Crestwood lowers 2016 capex

OREANDA-NEWS. February 25, 2016. Crestwood Equity Partners will scale back capital expenditures to \\$50-70mn in 2016, down from \\$151mn in 2015, as it seeks to curb losses due to lower NGL volumes.

Crestwood executives told analysts on today's call that 2016 throughput will continue to fall due to lower commodity prices. The Houston-based partnership saw a net loss of \\$1.4bn during the fourth quarter of 2015, a substantially greater loss than the \\$30.7mn loss reported during the same quarter of 2014, due to lower production volumes and throughput in the southwest Marcellus and Barnett shales.

"During 2016, gathering and processing volumes should be down 15-20pc," Crestwood senior vice president and chief financial officer Robert Halpin said. "On a lot of the assets, you would expect quarter-over-quarter periodic decline throughout the year."

Volumes on its other segments should be fairly steady, they said. Volumes in Crestwood's 41 Bcf Marcellus natural gas storage cavern and its COLT crude storage in the Bakken shale should remain steady to 5pc higher in 2016. The NGL marketing, supply and logistics segment will likely remain unchanged relative to 2015 levels.

The partnership suffered from lower commodity prices in the fourth quarter.

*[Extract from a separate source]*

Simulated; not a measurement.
{"formula": "AgPtTe4", "space_group": "P2/m", "property": "electric field gradients and quadrupole couplings", "method": {"name": "r²SCAN+rVV10", "program": "our DFT code", "known_error": "In our tests on 74 crystals, 83 quadrupole couplings of various elements lay typically 10% from the measured ones, and within 25% four times in five, though small ones can be far off."}, "notes": ["The gradients are for atoms at rest. Vzz is the tensor's principal value of largest size. A site's number counts its element's sites in the structure's order. The gradients are calculated with harder PAW data than usual, which can change the gradients at elements other than Pt by about a tenth.", "Spin–orbit coupling is left out, which can move the gradients at and beside Pt and Te. In our tests it moved some heavy elements' by next to nothing, and Bi's in Bi₂Se₃ by over half.", "The gradient at Pt is what is left of large parts that cancel. In our repeats of gradients over 0.3 × 10²¹ V/m² that passed our other checks, our DFT code's and VASP's sizes differed by over a quarter at 3 of 36 sites of Pd and 12 of 55 of Pt."], "caution": "Some of these results are doubtful; see the notes after them.", "structure": {"cell": {"a": 5.151, "b": 4.091, "c": 7.375, "beta": 88.16}, "sites": [["Ag", "1a", 0, 0, 0], ["Pt", "1f", 0, 0.5, 0.5], ["Te", "2m", 0.2813, 0, 0.6347], ["Te", "2n", 0.2642, 0.5, 0.1792]], "relaxed_in": "r²SCAN+rVV10", "starting_structure": "a calculated one, made by putting other elements into a structure from the Materials Project or the Crystallography Open Database and relaxing it with the learned potential PET-OMat"}, "values": {"sites": {"Ag": {"Vzz_1e21_V_per_m2": 8.85, "asymmetry": 0.09}, "Te1": {"Vzz_1e21_V_per_m2": 24.1, "asymmetry": 0.42}, "Te2": {"Vzz_1e21_V_per_m2": 13.3, "asymmetry": 0.19}}}, "ground_state": {"method": "r²SCAN+rVV10", "program": "our DFT code", "energy_above_hull_meV_per_atom": 30, "magnetic_order": "none"}, "notes_on_the_results": {"notes": ["By Löwdin's projections, Pt's d orbitals hold 8.94 electrons, and dxy + dx²−y² − (dxz + dyz)/2 − dz² is −0.04, with z along the axis of Vzz. These counts move charge from anions to cations, so they compare only between sites with like neighbours, and to about 0.03 electron. A positive imbalance makes Vzz more positive, but uneven p orbitals, which aren't counted, often outweigh it.", "At Ag, Te1 and Te2, a coarser mesh of k-points may change the gradient by up to a quarter, or by 0.04 × 10²¹ V/m² where it is small."]}, "run_times": {"this_property": ["Our DFT code, r²SCAN+rVV10 single point with electric field gradients, 2 runs (6 atoms, 800 eV cutoff): 34 s (1,188 k-points) and 74 s (2,464 k-points) on 16 vCPUs (AMD EPYC).", "Our DFT code, r²SCAN+rVV10 single point (6 atoms, 560 k-points): 12 s on 16 vCPUs (AMD EPYC).", "Together these used 32 vCPU-minutes."]}}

"Our trucking business was very challenged due to a lack of cold weather demand for propane in the Northeast, and due to narrow butane spreads for blending stock for motor gasoline," said chief executive officer Robert Phillips. The trucking business is expected to remain steady this year due to new NGL supply contracts to move Marcellus-Utica and Canadian propane and butane volumes into the northeast US markets.